Ahhh....August Abundance



Every August, there comes a week when I do a slow spin in my kitchen, fighting back panic, because I don't know what to do first. Garden bounty lurks from every corner, threatening to rot if I don't deal with it immediately. I stuff green beans in the fridge for tomorrow, watch the dance of the fruit flies, pull another batch of peaches out of the canner, and wonder if I have time to pick sweet corn for supper.

Ahhh...August abundance. 

All year I look forward to this bounty, this feast of flavors. In February I daydream of meals with sliced tomatoes, fresh peaches, buttery green beans, and salty corn-on-the-cob. I could become a vegetarian in August. I love this month with the ping of sealed jars, a the picnic table laden with ripened tomatoes, and that first slice of fresh peach pie.  

But... I'm tired. I need three extra hours each day. I must wear flipflops in my kitchen lest my toes stick on the grimy floor. 

If all I had to do was keep up with my garden, I'd be fine. My garden is smaller than my mom's garden, and likely smaller than my grandmother's garden. But, as a friend said, "I'm trying to garden and can food like my grandmother, but keep the modern social schedule. And I can't do both."

That day that I did a slow spin in my kitchen? Somehow I had also signed up to take food to the Rescue Mission AND I was scheduled to teach the Ladies Bible study at the detention center. Terrible planning on my part, but this is August, and somehow these crazy conflicts are common. I chop tomatoes and plan a camping weekend. I pick up a bushel of peaches and pick up my daughters' friend to spend the afternoon playing in the creek.

In the middle of the August craziness, I listened to a podcast interview and heard the words "God is the God of infinite abundance." 

Those words have circled my mind as I stirred pots.

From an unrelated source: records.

Within DFT-r2SCAN, the niobium silicide Nb$_{21}$Si$_8$ (space group P4/mbm) (no spin) is found to have a formation energy of -0.5 eV/atom.
Within DFT-r2SCAN, the iron tin germanide Fe$_3$Sn$_6$Ge (space group C2/m) is found to have a shear modulus of 30 GPa and a Young's modulus of 77 GPa.
Within DFT-HSE06, the sodium lead samarium oxide NaPbSmO$_4$ (space group P4$_1$22) is found to have a volume of 16 Å³/atom.
Within AFQMC on the volume (with the RPA's size correction), orthorhombic BeSiN2 (space group Pna21) is found to have a volume by AFQMC of 8.37 Å³ per atom, a correction by AFQMC to the volume of 0.5 % and a bulk modulus by AFQMC of 231 GPa. In experiments on it, the volume is 8.36 Å³/atom (diffraction).
Within DFT-r2SCAN, the Cr-Rh-Sn compound CrRhSn$_2$ (space group R$\bar{3}$m) is found to have a net magnetic moment of 0.0 μB/atom.
the nickel oxide Ni$_5$O$_6$ (space group C2/m) was studied in r2SCAN+U (remark: the magnetic order is undecided), where its largest atomic moment equals 1.66 μB, its magnetisation equals 0.22 T and its lead of parallel spins over the best other order equals -46 meV per magnetic atom.
Within r2SCAN+rVV10, CuO$_6$Sc$_2$Te (space group Pca2$_1$) (remark: the magnetic order is undecided) is found to have a largest atomic moment of 0.65 μB, a magnetisation of 0.10 T and a lead of parallel spins over the best other order of 0.0 meV per magnetic atom.
Zn2CrS4 (space group P21/m) was studied in r2SCAN+rVV10, where its density equals 3.85 g/cm³, its energy above competing phases equals 74 meV/atom and its cohesive energy equals 3.66 eV/atom.
MnPd5 (space group P6/mmm) was studied in DFT-r2SCAN, where its shear modulus equals 48 GPa and its Young's modulus equals 129 GPa.
RuPoBr6 (space group P-31c) was studied in HSE06+D3, where its volume equals 29 Å³/atom.
the zinc manganese tin oxide Zn$_2$MnSnO$_6$ (space group R3) was studied in r2SCAN+U+rVV10, where its density equals 6.47 g/cm³ and its energy above competing phases equals 75 meV/atom.
the V-Pt-Al compound VPt$_2$Al$_3$ (space group R$\bar{3}$m) was studied in DFT-r2SCAN, where its density equals 9.43 g/cm³, its energy above competing phases equals 26 meV/atom, its cohesive energy equals 5.37 eV/atom and its states at Fermi level equals 0.31 per eV per atom.
the titanium copper phosphide TiCu$_3$P$_2$ (space group P$\bar{3}$m1) was studied in r2SCAN+rVV10, where its volume equals 13 Å³/atom.
Within HSE06 fit to orders, NiFe$_2$O$_4$ (NFO) (space group C2/m) (transition: either) is found to have a Curie-Weiss temperature by the fit to orders in HSE06 of -893 K.
MoO$_5$Si (space group P4/n) was studied in DFT-HSE06, where its calculated least direct gap equals 4.01 eV.
the Ti-Mn-Ir compound Ti$_2$MnIr (space group Fm$\bar{3}$m) was studied in DFT-r2SCAN, where its net magnetic moment equals 0.0 μB/atom.
Within DFT-r2SCAN, the potassium manganese phosphide KMn$_2$P$_2$ (space group I4/mmm) is found to have a density of 3.36 g/cm³, an energy above competing phases of -36 meV/atom, a cohesive energy of 3.49 eV/atom and a states at Fermi level of 0.33 per eV per atom.
Within HSE06+D3, the indium tantalum sulfide InTaS$_4$ (space group P2/c) is found to have a volume of 21 Å³/atom.
Within DFT-r2SCAN, Fe$_2$As (diiron arsenide) (space group Amm2) is found to have a formation energy of 0.0 eV/atom.
Within DFT-HSE06, GeTcO4 (space group I41md) is found to have a calculated band gap of 1.9 eV.
Within DFT-r2SCAN, the (10$\bar{1}$7) C$_2$N$_7$NbTa$_2$Zr$_6$ surface (space group R3m) is found to have a surface energy of 2.1 J/m2.
Within DFT-r2SCAN, the (0001) surface of rubidium mercury phosphide Rb$_2$HgP (space group R$\bar{3}$m) is found to have a surface energy of 0.2 J/m2.
Within DFT-r2SCAN, the Mo-Pd-Cu compound Mo$_2$PdCu (space group P2$_1$) is found to have a formation energy of 0.0 eV/atom.
Ag2TeO2 (space group Pc) was studied in r2SCAN+rVV10, where its volume equals 16 Å³/atom.
NaNiPO$_4$ (sodium nickel phosphate) (space group Fdd2) was studied in DFT-HSE06, where its calculated band gap equals 4.7 eV.
Cu$_3$O$_3$Si (space group P1) was studied in DFT-r2SCAN, where its net magnetic moment equals 0.0 μB/atom.
α-silver gallium oxide (space group R$\bar{3}$m) was studied in DFT-HSE06, where its calculated least direct gap equals 3.47 eV and its calculated band gap with spin-orbit coupling equals 2.04 eV. As measured, it has an optical gap of 2.4 eV (powder, optical onset). As measured, AgGaO2 (β, Pna21) has a band gap of 2.1 eV.
Within DFT-HSE06, ordered Cs$_{1.5}$Na$_{0.5}$RuO$_4$ (space group P$\bar{3}$m1) is found to have a calculated least direct gap of 2.64 eV.
Within r2SCAN+rVV10, the zinc cobalt telluride Zn$_3$CoTe$_4$ (space group P$\bar{4}$m2) is found to have a largest atomic moment of 2.24 μB, a magnetisation of 0.00 T and a lead of parallel spins over the best other order of -140 meV per magnetic atom.
Within r2SCAN+rVV10, the aluminum niobium oxide Al$_2$NbO$_5$ (space group P$\bar{1}$) is found to have a formation energy of -3.1 eV/atom.
Within DFT-r2SCAN, ximengite (bismuth(III) phosphate) is found to have a formation energy of -2.1 eV/atom. In experiments on BiPO4 (monoclinic, P21/c), the formation enthalpy is -1173 kJ/mol.
LiMg2AlTe4 (space group I-42m) was studied in G0W0 with the Wannier-Mott model (from r2SCAN) (remark: with the binding by the Wannier-Mott model), where its calculated optical gap by G0W0 and the Bethe-Salpeter equation equals 3.97 eV and its energy of the lowest direct exciton by G0W0 and the Bethe-Salpeter equation equals 3.97 eV.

I thought of August - this overfilled, overbooked, overladen month. This month of abundance. 

August is crazy because it rained and rained and rained and the garden is lush, and my tomatoes never looked so nice.

August is crazy because I live in a community that values outreach and service, and I love sharing in this community.

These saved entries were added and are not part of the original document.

{"compound": "Nb₂Cr₃Si", "space_group": "P6₃/mmc, hexagonal", "method": "DFT-r2SCAN", "density [g/cm3]": 7.48, "energy relative to competing phases [meV/atom]": 94, "cohesive energy [eV atom⁻¹]": 4.90, "N(E_F) [per eV per atom]": 0.38}
{"compound": "Ta4Pd", "space_group": "I4/mmm", "method": "DFT-r2SCAN", "heat of formation [eV atom⁻¹]": -0.10}
{"compound": "BaAgAsS3", "space_group": "P21/c", "method": "DFT-HSE06", "calculated band gap [eV]": 2.80}
{"compound": "AgHgI₂", "space_group": "P-1, triclinic", "method": "HSE06+D3", "net magnetic moment μ [μ_B/atom]": 0.00}
{"compound": "Ba₂MgMoO₆", "space_group": "Fm-3m, cubic", "experiment": "band gap 2.7 eV (powder, diffuse reflectance)", "method": "DD-r2SCANH with spin-orbit coupling", "calculated band gap [eV]": 4.21}
{"compound": "Sr₂CeZrO₆", "space_group": "P2₁/c, monoclinic", "method": "DFT-HSE06", "calculated minimum direct band gap [eV]": 4.36, "calculated E_g (with SOC) [eV]": 4.24}
{"compound": "NiGaF₇", "space_group": "P-1, triclinic", "method": "r2SCAN+rVV10", "bulk modulus B_0 [GPa]": 43}
{"compound": "Ru₉Al₇", "space_group": "Pm-3m, cubic", "method": "DFT-PBEsol", "bulk modulus B_0 [GPa]": 232}
{"compound": "CaNiVO₅", "space_group": "P-1, triclinic", "method": "r2SCAN+U", "density [g/cm3]": 4.04, "N(E_F) [per eV per atom]": 0.06}
{"compound": "Mg₁₀Cd₄SnTe₁₆", "space_group": "Imm2, orthorhombic", "method": "r2SCAN+rVV10", "shear modulus G [GPa]": 13, "Young's modulus [GPa]": 34}
{"compound": "MnBrCl", "space_group": "Pmmn", "system": "(100) surface", "method": "r2SCAN+rVV10", "surface energy σ [J/m^2]": 0.20}
{"compound": "Cu₈SnS₆", "space_group": "Pmn2₁, orthorhombic", "method": "DFT-r2SCAN", "net magnetic moment μ [μ_B/atom]": 0.00}
{"compound": "Bi₄Ge₅BO₁₇F", "space_group": "P1, triclinic", "method": "r2SCANh", "calculated band gap [eV]": 4.37}
{"compound": "Sc₂Co₃Al₉(312)", "space_group": "C2/c, monoclinic", "system": "without spin polarization", "method": "DFT-r2SCAN", "surface energy σ [J/m^2]": 2.01}
{"compound": "Ag₇Zr₄O₁₂", "space_group": "P31m, trigonal", "method": "DFT-r2SCAN", "heat of formation [eV atom⁻¹]": -1.95}
{"compound": "Zn2NF", "space_group": "I-42d", "method": "r2SCAN+rVV10", "volume [A^3/atom]": 13.0}
{"compound": "Li₄Sc₃Zr₇Ir₈Cu₃Sn₆Sb₄(20-1)", "space_group": "Cm, monoclinic", "method": "DFT-r2SCAN", "remark": "may be polar", "surface energy σ [J/m^2]": 1.67}
{"compound": "Ba3NTe", "space_group": "P63/mmc", "system": "(11-20) surface", "method": "DFT-r2SCAN", "work function Φ [eV]": 2.34}
{"compound": "Ag₂GaAl₂C", "space_group": "P-3m1, trigonal", "method": "DFT-r2SCAN", "volume [A^3/atom]": 14.7}
{"compound": "HfMnIr₂", "space_group": "Fm-3m, cubic", "method": "DFT-r2SCAN", "volume [A^3/atom]": 15.9}
{"compound": "Zr₂SiSeS", "space_group": "P4/nmm, tetragonal", "method": "DFT-r2SCAN", "net magnetic moment μ [μ_B/atom]": 0.00}
{"compound": "Cs₅H₄", "space_group": "P-3m1, trigonal", "method": "DFT-r2SCAN", "volume [A^3/atom]": 39.0}
{"compound": "ordered Zr₀.₅Ti₀.₅O₂", "space_group": "I-4m2, tetragonal", "method": "r2SCAN+rVV10", "volume [A^3/atom]": 12.8}
{"compound": "ZrSn3O8", "space_group": "Cmmm", "method": "DFT-HSE06", "calculated band gap [eV]": 3.78}
{"compound": "Ac₃BiO(100)", "space_group": "Pm-3m, cubic", "method": "r2SCAN+rVV10", "surface energy σ [J/m^2]": 0.55}
{"compound": "PtZn", "space_group": "F-43m, cubic", "method": "r2SCAN+rVV10", "density [g/cm3]": 10.07, "energy relative to competing phases [meV/atom]": 1061, "cohesive energy [eV atom⁻¹]": 3.47, "N(E_F) [per eV per atom]": 0.19}
{"compound": "fcc Ni", "experiment": "bulk modulus 186 GPa (isothermal)", "method": "DFT-r2SCAN", "bulk modulus B_0 [GPa]": 219}
{"compound": "Cs₄TiSiAs₄", "space_group": "I222, orthorhombic", "method": "DFT-HSE06", "calculated minimum direct band gap [eV]": 1.39, "calculated E_g (with SOC) [eV]": 1.29}
{"compound": "GaGeH₃CO₃", "space_group": "R-3, rhombohedral", "method": "DFT-HSE06", "calculated minimum direct band gap [eV]": 5.58}
{"compound": "Sb₂SeS₂(100)", "space_group": "C2/m, monoclinic", "method": "r2SCAN+rVV10", "ionization potential (IP) [eV]": 5.63}
{"compound": "HfTaMoC3", "space_group": "R3m", "method": "a learned potential, on a structure that the potential relaxed and DFT didn't", "volume of the MLFF-optimized structure without DFT optimization [A^3/atom]": 11.08, "formation energy from a machine-learning potential on its own relaxed structure without DFT relaxation [eV atom⁻¹]": -0.598, "energy relative to competing phases from a machine-learning potential, on a geometry optimized with the potential but not with DFT [meV/atom]": 105}
{"compound": "NaCa₂ScSb₂N₆", "space_group": "C2/m, monoclinic", "method": "r2SCAN+rVV10", "net magnetic moment μ [μ_B/atom]": 0.00}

August is crazy because my home is full of children who eat food and wear clothes and have needs.

August is crazy because we have friends who offer invitations, laughter, and connection.

August is crazy because I have been given much, so very very much, but I don't always have a perspective of abundance - of God's gift of infinite abundance. I could live in a place of famine, not knowing what I would feed my children. I could live in a place of loneliness, without people to feed, and love. But instead I often feel that I have too much.

So the last few weeks I've tried to quit listening to the lie that August is too much. Because I want, I need, I desire God's abundance. I want to view August abundance as a picture of God's abundance. 

Yes, weeds too thrive in the August rain. And there are hard things in August. I'll always fight to find God's truth, goodness, and beauty because frustration, fears, and pride crop up to consume my time and mind as fast as weeds emerge in my green beans.

I want new eyes to see. I want wisdom to discern the ways I've distorted His abundance. I want courage to choose abundance, even if that means leaving the tomatoes to rot to sit by the creek and journal a gratitude list. Or invite a friend over for conversation, even if they may stick to my kitchen floor.

Because God is a God of infinite abundance.

Now unto Him that is able to do exceeding abundantly above all that we ask or think, according to the power that worketh in us, unto Him be glory in the church by Christ Jesus throughout all ages, world without end. Amen. Ephesians 3:20-21

This was mostly written while sitting by the creek watching my girls play with their friends while ignoring my garden and my kitchen floor.